Component | Description |
---|---|
VPC and Subnet Configuration | - A public subnet is created within the VPC, with an attached Internet Gateway to allow outbound internet access. |
- A route table and associated routes are configured to ensure that the subnet has the necessary internet connectivity. | |
SageMaker Notebook Instance | - A SageMaker notebook instance is created with a specified instance type, volume size, and an optional, pre-existing code repository. |
- The notebook instance is placed in the public subnet, ensuring it has internet access for downloading dependencies, interacting with S3, and other tasks. | |
- Lifecycle configuration scripts are set up to install and configure VS Code (using code-server) within the notebook instance, providing an integrated development environment. The shell scripts must be base64-encoded strings, which can be encoded using Python or tools like base64encode.org. | |
- The execution role is configured with permissions for SageMaker, ECR, and a specific S3 bucket. | |
Security Group Configuration | - A security group is created specifically for the SageMaker notebook instance.

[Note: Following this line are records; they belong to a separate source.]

formula; symmetry; system; functional; remark; result
WSi2; I4/mmm, no. 139; C11b structure, in shear on (011) along [100], other stresses relaxed; PBEsol; "the same calculation in r2SCAN missed its lab check; in r2SCAN an instability sets in before the peak"; ideal shear strength (first peak of the true stress) 27.8 GPa
AlN; P63mc, no. 186; wurtzite structure, under a constant hydrostatic tension of 2 GPa, in shear on (0001) along [1-100], other stresses relaxed, stress and strain counted from the hydrostatic state; PBEsol; not checked against measurements; "ideal shear strength (first peak of the true stress) 19.2 GPa; engineering shear strain at the peak stress 28 %"
Pt; Fm-3m, no. 225; in shear on (111) along [1-10], other stresses relaxed; r2SCAN; "this method missed its lab check; a lower, probably false magnetic state was set aside; so low a stress is rough, and there may be a later peak; sensitive to the electronic smearing"; "ideal shear strength (first peak of the true stress) 1.25 GPa; ratio of the ideal strength to the shear modulus 0.027"
GaN; P63mc; ordered alloy with Cd on 1 of 8 Ga sites, wurtzite structure, neutral Ga7CdN8 cell of symmetry P3m1, in shear on (10-10) along [-12-10], other stresses relaxed; HSE06 on r²SCAN geometries; "not checked against measurements; earlier instabilities weren't tested"; ideal shear strength (estimated at r2SCAN's peak strain) 16.1 GPa
GaAs; F-43m, no. 216; periodically ordered alloy containing 1 P_As per 4 As lattice sites, neutral Ga4As3P cell of symmetry P-43m, in shear on (111) along [11-2], other stresses relaxed; PBEsol; "not checked against measurements; another distortion may set in much earlier; earlier instabilities weren't tested"; "ideal shear strength (first peak of the true stress) 5.34 GPa; engineering shear strain at the peak stress 28 %; change in the ideal shear strength from the pure host's 5.8 %"
AlRu; Pm-3m, no. 221; in shear on (123) along [-1-11], other stresses relaxed; RPBE; "the same calculation in r2SCAN missed its lab check; in r2SCAN an instability sets in before the peak"; ideal shear strength (first peak of the true stress) 15.0 GPa
Ge; Fd-3m, no. 227; periodically ordered alloy containing 1 Mg_Ge per 16 Ge lattice sites, neutral Ge15Mg cell of symmetry F-43m, in shear on (111) along [11-2], other stresses relaxed; RPBE; "not checked against measurements; earlier instabilities weren't tested"; "ideal shear strength (first peak of the true stress) 3.66 GPa; engineering shear strain at the peak stress 24.5 %; change in the ideal shear strength from the pure host's -25.9 %"
W; Im-3m, no. 229; in shear on (112) along [-1-11], other stresses relaxed; PBEsol; the same calculation in r2SCAN missed its lab check; ideal shear strength (first peak of the true stress) 18.3 GPa
Al; Fm-3m, no. 225; in shear on (111) along [11-2], other stresses relaxed; r2SCAN; "this method missed its lab check; in r2SCAN an instability sets in before the peak"; "ideal shear strength (first peak of the true stress) 4.15 GPa; ratio of the ideal strength to the shear modulus 0.102"
C; Fd-3m, no. 227; periodically ordered alloy containing 1 Ga_C per 16 C lattice sites, neutral C15Ga cell of symmetry F-43m, in shear on (111) along [11-2], other stresses relaxed; PBEsol; "not checked against measurements; earlier instabilities weren't tested"; "ideal shear strength (first peak of the true stress) 51.1 GPa; engineering shear strain at the peak stress 24.5 %; change in the ideal shear strength from the pure host's -45.7 %"
Si; Fd-3m; ordered alloy with B on 1 of 16 Si sites, neutral Si15B cell of symmetry F-43m, in shear on (111) along [11-2], other stresses relaxed; r2SCAN; "not checked against measurements; earlier instabilities weren't tested"; "ideal shear strength (first peak of the true stress) 9.64 GPa; engineering shear strain at the peak stress 35 %; change in the ideal shear strength from the pure host's 1.9 %"
ZrB2; P6/mmm; AlB2-type structure, in shear on (0001) along [2-1-10], other stresses relaxed; RPBE; "the same calculation in r2SCAN missed its lab check; in r2SCAN an instability sets in before the peak"; ideal shear strength (first peak of the true stress) 39.5 GPa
Simulation summary

Formula; Space group; Case; Theory; Remark; Result
aniline adsorbed on Si(111), with one CH3 on each top Si atom; -; coverage 0.87 per nm², intact; ωB97M-V//r²SCAN+rVV10; not checked against measurements; E_ad (negative values indicate attraction to the surface) -0.48 eV
bare anatase TiO2(101); -; ordered monolayer of the thiol C11H24S (R-SH → RS* + H*, R = undecyl, H* on a surface anion), 2.58 molecules per nm², 1 per cell; rev-vdW-DF2; "not checked against measurements; protons moved, so the layer isn't quite the equation's product"; "average reaction energy per adsorbate (uncoated surface and gas as reference, negative = favourable) -1.67 eV; SAM formation energy per area vs the unfunctionalized surface and gas-phase precursor (favorable when negative) -4.3 eV/nm²"
gaseous AlMe2(OH); -; name: hydroxodimethylaluminium; binary-encounter-Bethe (BEB) theory on Hartree-Fock orbitals with an ωB97M-V threshold; not checked against measurements; "electron-impact total ionization cross section (TICS) at 10 eV 0.00602 Å²; electron-impact total ionization cross section (TICS) at 12 eV 0.296 Å²; electron-impact total ionization cross section (TICS) at 15 eV 1.10 Å²; electron-impact total ionization cross section (TICS) at 20 eV 3.59 Å²; electron-impact total ionization cross section (TICS) at 30 eV 7.05 Å²; electron-impact total ionization cross section (TICS) at 50 eV 9.88 Å²"
Sb-doped Si (Fd-3m, 7.7×10²⁰ cm⁻³, 1.56 at.% substitutional Sb); -; periodic array of neutral dopants, at the undoped r2SCAN lattice, no spin-orbit coupling; r²SCAN; the same calculation in HSE06 missed its lab check; "computed carrier-induced bandgap shift at matched electron density (undoped host, uniform neutralising background) -0.008 eV; Drude effective mass of the pure host with as many conduction electrons on a homogeneous positive background 0.361 m_e; unscreened ħω_p (undoped host, same electron count, jellium background) 1.72 eV"
bare (100) face of TiN; -; "RuO4 adsorbed on a full inhibitor layer of HCOOH (bound by HCOOH → CHO2* + ½ H2; 5.6 per nm²), less one molecule per cell,, 1.78 nm² cell"; transition-state theory on r²SCAN+rVV10; "not checked against measurements; with estimated vibrations"; "Arrhenius E_des for intact molecular desorption at 250 °C 4.74 eV; log10 of the frequency factor for molecular desorption in s⁻¹ at 250 °C 17.8; log10 of the molecular desorption rate constant in s⁻¹ at 150 °C -38.7; log10 of the molecular desorption rate constant in s⁻¹ at 250 °C -27.9; log10 of the molecular desorption rate constant in s⁻¹ at 350 °C -20.6"
*CH₃CCH₂ → *CH₂CCH₂ + *H on the Al/Rh-terminated RhAl(110) facet; -; -; optB88-vdW//rev-vdW-DF2; not checked against measurements; Δ_rE for separately adsorbed species -0.12 eV
single indium atom on the (0001) face of ruthenium; -; -; r²SCAN+rVV10; the program warned about an electronic state; E_hcp − E_fcc -0.043 eV
gas-phase dissociation SiCpH3 → SiH3 + Cp; -; -; PBE0-D3(BJ)//ωB97X-D3(BJ); not checked against measurements; bond dissociation energy (BDE) at 0 K 2.86 eV
otherwise clean GaN(11-20); -; "reaction H2(g) + CH3* → H* + CH4(g) (exchange with a surface group; the molecule's H atom bonds to the surface group's C atom, and the rest of the molecule stays on the surface) at a surface Ga atom, a neighbouring N bears H, 1.14 nm² cell"; ωB97M-V//r²SCAN+rVV10; not checked against measurements; "E_TS relative to separated reactants 1.33 eV; reverse barrier from the adsorbed products 1.41 eV"
intermetallic CaPtCd; Pnma, orthorhombic; r2SCAN structure, axes b < a < c; r²SCAN + spin-orbit coupling; -; "product of bulk resistivity and electron mean free path for current along a, with constant mean free path 20.4 ×10⁻¹⁶ Ω m²; b-axis ρ₀λ figure of merit in the constant-mean-free-path approximation 18.2 ×10⁻¹⁶ Ω m²; ρ₀λ product along c (constant mean free path approximation) 18.8 ×10⁻¹⁶ Ω m²; resistivity scaling figure of merit ρλ (constant-λ approximation, from orientation-averaged σ) 19.1 ×10⁻¹⁶ Ω m²"
bixbyite indium oxide; -; S replacing O, neutral, 1e20 defects/cm³; HSE06 (partly with r²SCAN force constants) + T-matrix and Boltzmann transport; the same calculation in r2SCAN missed its lab check; "lattice thermal conductivity (T = 300 K, boundary mean free path Λ_b = 20 nm) 3.50 W m⁻¹ K⁻¹; lattice thermal conductivity (T = 300 K, boundary mean free path Λ_b = 100 nm) 5.63 W m⁻¹ K⁻¹; lattice thermal conductivity (T = 300 K, boundary mean free path Λ_b = 1000 nm) 9.30 W m⁻¹ K⁻¹"
deprotonation of [Ni(C₃H₄N₂)(H₂O)₅]²⁺ in water to give [Ni(C₃H₄N₂)(OH)(H₂O)₄]⁺ and H⁺; -; ligand, in any protonation state: pyrazole; ωB97M-V/C-PCM//B3LYP-D4 with no outer waters and a literature proton hydration energy; the same calculation in ωB97M-V/SMD missed its lab check; −log K_a at 25 °C 7.1
a-InGaZnO₄ model prepared by cooling at 3 K/ps; -; "Ga atom (bonded to 4 O; 3.81 Å from the defect) at an O vacancy (charge 0; the missing O was bonded to 2 In and 1 Ga; nearest metals Ga at 1.5 Å, In at 1.8 Å, In at 2.4 Å, Zn at 3.2 Å and Zn at 3.2 Å)"; LAK on r²SCAN geometries; "such values missed their lab check; a learned potential made the glass"; ⁷¹Ga C_Q 22.8 MHz
electron-impact dissociative attachment of CHClI gas forming CHI and Cl⁻; -; -; r²SCAN-D4//ωB97X-D3(BJ); "not checked against measurements; a ground state's spin is unsure"; minimum energy thermochemically required for the reaction at 0 K 0.42 eV
reaction 2 MoOF4(g) + 3/2 N2H4(g) → Mo(s) + MoO2F2(g) + 3/2 N2(g) + 6 HF(g); -; -; RPBE//rev-vdW-DF2; this method missed its lab check, putting depositions too far uphill; "electronic contribution to the reaction energy 1.20 eV; free energy change of the reaction at 200 °C, 1 bar of each gas -2.47 eV; free energy change of the reaction at 300 °C, 1 bar of each gas -3.15 eV; free energy change of the reaction at 400 °C, 1 bar of each gas -3.85 eV"
amorphous HfO₂ film surface with an areal OH density of 6.7/nm²; -; reaction butanal → butanal* (bound by its C and its O), 1.19 nm² cell, gas at 10 Pa; transition-state theory on rev-vdW-DF2//r²SCAN+rVV10; "this method missed its lab check on sticking probabilities; one patch of a glass that a learned potential made; with estimated vibrations"; log10 of the surface reaction rate constant relative to the adsorbed state, k in s⁻¹, T = 250 °C 8.5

This security group allows all outbound traffic, ensuring that the notebook can interact with necessary external services (e.g., GitHub, S3). |
- Inbound traffic is restricted by default. |
Once the CloudFormation stack is deployed, the VPC, subnet, and SageMaker notebook instance are created according to the specifications in the template. The lifecycle configuration script will automatically run when the notebook instance starts, installing and configuring VS Code. The notebook instance will be ready for use with our specified GitHub repository and connected S3 bucket.